Question

A CPU generates 32 bits virtual addresses. The page size is 4 KB. The processor has a translation look-aside buffer (TLB) which can hold a total of 128-page table entries and is 4-way set associative. The minimum size of the TLB tag is:

• A. 11 bits
• B. 15 bits
• C. 13 bits
• D. 20 bits

Hint:

The size of the TLB tag is calculated by subtracting the offset and index bits from the total virtual address size.

Answer 1

The Correct Option is B

We are given the following parameters:
Virtual address size = 32 bits
Page size = 4 KB = \(2^{12}\) bytes
Number of entries in TLB = 128
The TLB is 4-way set associative.
Step 1: Calculate the number of bits for the offset.
The page size is 4 KB, so the offset will be 12 bits, because: \[ {Offset bits} = \log_2(4 \, {KB}) = 12 \, {bits}. \] Step 2: Calculate the number of bits for the TLB index.
The total number of entries in the TLB is 128, and it is 4-way set associative.
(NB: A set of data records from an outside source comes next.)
Calculated properties

LDA gives tetragonal Pb2CaSbBr2Cl (space group P4/mmm) a DOS near E_F (about ±0.2 eV) of 0.195 states/eV per atom.

HSE predicts that monoclinic ordered Y2Sc0.5Al0.5N3 (space group C2/m) has a formation energy per atom of -1.61 eV/atom.

HSE03 predicts that tetragonal Mn3FeAl4 (space group P4/mmm) (+3% biaxial strain parallel to (110), zero out-of-plane strain) (remark: doubtful: it relaxed to a cell whose proportions differ from the given one's by over 8%) has a DOS near E_F (about ±0.2 eV) of 0.363 states/eV per atom, a spin polarisation near the Fermi level of -49.57 %, a max. atomic spin moment m_s of 4.116 μB, an E_strained − E_unstrained of 12.25 meV atom⁻¹ and an average of the two in-plane principal stresses (tension taken as positive) of 4.486 GPa.

PET-OMat-S (machine-learned potential) gives tetragonal ordered AgIn0.5Ga0.5S2 (space group I-42m) a V/N of 23.6 Å³/atom.

vdW-DF-cx gives tetragonal ZnIn2 (space group I4/mcm) a compression modulus of 51 GPa.

TM predicts that cubic ordered Mg0.75Cd0.25Te (space group P-43m) has a calculated smallest direct gap of 2.187 eV. Experimentally, Mg0.75Cd0.25Te (alloy, F-43m) has a band gap of 2.8 eV (film).

HISS predicts that TiNi4 (space group I4/m) has a softest optical mode frequency at q = 0 (negative if unstable) of 158.7 cm⁻¹.

LDA predicts that Ga4SiGe3O14 (space group R-3m) (remark: doubtful: it includes the strain energy of another functional's geometry) has a formation energy per atom of -2.07 eV/atom.

PET-OMat-S (machine-learned potential) predicts that rhombohedral Cu4Ni2Sn3Sb3 (space group R32) has a shear modulus (VRH average) of 32.71 GPa, a polycrystalline Young's modulus (Hill) of 87.66 GPa, a highest Γ-point phonon frequency of the simulation cell of 233.4 cm⁻¹, a mixing energy relative to Ni2SnSb and Cu2SnSb in the P-6m2 structure of -3.030 meV atom⁻¹, a ν (Hill average) of 0.340 and a polycrystalline longitudinal elastic wave velocity v_l of 4.080 km/s.

GGA-PBEsol predicts that anti-rutile dititanium nitride (remark: without LO-TO splitting) has a highest phonon wavenumber at q = 0 (without LO–TO splitting) of 658 cm⁻¹.

GGA-PBEsol gives Pb7CdTe8 (space group Pmmm) a Debye temperature from elastic constants of 176.9 K.

TM gives Co3Al2Ga (space group P-3m1) a formation energy per atom of -0.54 eV/atom.

GGA-PBEsol predicts that tetragonal AuPt2Zn (space group I-4m2) ((001) plane strained biaxially by -2%) has a softest optical mode frequency at q = 0 (negative if unstable) of 89.24 cm⁻¹.

r²SCAN predicts that rhombohedral ordered Cd0.2Hg0.8Se0.2Te0.8 (space group R3m) ((11-20) plane strained biaxially by +3%) has a lattice strain perpendicular to the (11-20) planes of -2.606 %.

r²SCAN gives monoclinic TiSi3O8 (space group C2/m) an avg. NN distance at the Ti site (6 neighbors) of 1.926 Å.

PET-OMat-S (machine-learned potential) predicts that tetragonal BeCN2 (space group I-42d) (at p = 3 GPa) has a mean κ_lat (T = 300 K) of 22.79 W/m·K, an in-plane (⊥ c) lattice thermal conductivity at room temperature of 19.01 W/m·K, a κ_ph ∥ c at room temperature of 30.33 W/m·K and an isotropic average of the lattice thermal conductivity tensor at room temperature in the absence of isotopic disorder of 22.82 W/m·K.

SevenNet-0 (machine-learned potential) gives tetragonal LiCd2GaTe4 (space group I-42m) a formation energy per atom of -0.57 eV/atom.

RPA@r2SCAN gives Ni3Si (space group I4/mmm) a formation energy per atom of -0.32 eV/atom. When Ni3Si (Pm-3m) is measured, the formation enthalpy is -149 kJ/mol (298 K).

GGA-PBEsol predicts that tetragonal AlB4N5 (space group I-4m2) (+2% uniaxial strain parallel to [110]) has a softest optical mode frequency at q = 0 (negative if unstable) of 242.1 cm⁻¹, a mean κ_lat (T = 300 K) of 230.3 W/m·K, an in-plane (⊥ c) lattice thermal conductivity at room temperature of 283.6 W/m·K and an isotropic average of the lattice thermal conductivity tensor at room temperature in the absence of isotopic disorder of 266.6 W/m·K.

revTPSS gives cubic CaAgAl4 (space group F-43m) a V/N of 19.4 Å³/atom.

rVV10 gives monoclinic Hf3Se4Te2 (space group C2/m) ((100) plane strained biaxially by -4.5%) a V/N of 27.4 Å³/atom.

r²SCAN predicts that rhombohedral BaB2HfO6 (space group R-3c) has a unit-cell parameter a of 5.154 Å, a lattice constant c of 33.95 Å, a ρ of 5.528 g/cm^3 and a mean NN distance of 1.583 Å.

GGA-PBEsol predicts that tetragonal RbCo2P2 (space group I4/mmm) has a calculated energy gap of 0.00 eV.

r²SCAN predicts that orthorhombic ordered HfTa0.5Nb0.5Ge (space group Immm) has a DOS near E_F (about ±0.4 eV) of 0.443 states/eV per atom.

GGA-PBEsol gives GaAlB2Sb4 (space group Amm2) a softest optical mode frequency at q = 0 (negative if unstable) of 49.02 cm⁻¹.

PBEsol+DMFT gives tetragonal Ti2WIn (space group P4/mmm) a maximum dynamically screened moment of a d shell in the paramagnetic state of 0.086 μB, a largest instantaneous d-shell magnetic moment of 1.612 μB and a quasiparticle mass enhancement factor m*/m_b of 1.119.

GGA-PBEsol gives tetragonal LaIrSi (space group P4/nmm) a C44 of 32.94 GPa, a ν (Hill average) of 0.236, a polycrystalline longitudinal elastic wave velocity v_l of 3.854 km/s, a S-wave velocity of the polycrystalline material of 2.264 km/s and a Debye temperature from elastic constants of 272.5 K. Measurements on LaIrSi (P213) find a Debye temperature of 205 K (polycrystal, calorimetric, T^3 term of the low-temperature heat capacity).

N12 gives rhombohedral CsRbPdH2 (space group R3m) a formation energy per atom of -0.11 eV/atom.

PBEsol+U predicts that MnTiF6 (space group Fm-3m) (+1% uniaxial strain along [111]) has a max. atomic spin moment m_s of 4.252 μB, an E_strained − E_unstrained of 0.082 meV atom⁻¹ and a stress along the uniaxial loading direction (positive for tension) of 0.211 GPa.

HSE predicts that VNi (space group P2/m) has a V/N of 11.5 Å³/atom.

BEEF-vdW gives trigonal Ti3S2Se4 (space group P3m1) ((0001) plane strained biaxially by -0.5%) a DOS near E_F (about ±0.2 eV) of 0.295 states/eV per atom, an E_strained − E_unstrained of 0.615 meV atom⁻¹ and an average of the two in-plane principal stresses (tension taken as positive) of -0.610 GPa.

GGA-PBEsol predicts that orthorhombic CaNiSe2 (space group Cmcm) has a DOS near E_F (about ±0.2 eV) of 0.505 states/eV per atom.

The number of sets in the TLB is: \[ {Number of sets} = \frac{{Number of entries in TLB}}{{Associativity}} = \frac{128}{4} = 32. \] Thus, the number of bits for the index is: \[ {Index bits} = \log_2(32) = 5 \, {bits}. \] Step 3: Calculate the number of bits for the TLB tag.
The total number of bits for the virtual address is 32. The total number of bits used by the offset and the index is \(12 + 5 = 17\) bits. Therefore, the number of bits for the TLB tag is: \[ {Tag bits} = 32 - 17 = 15 \, {bits}. \] Thus, the correct answer is: \[ \boxed{15 \, {bits}}. \]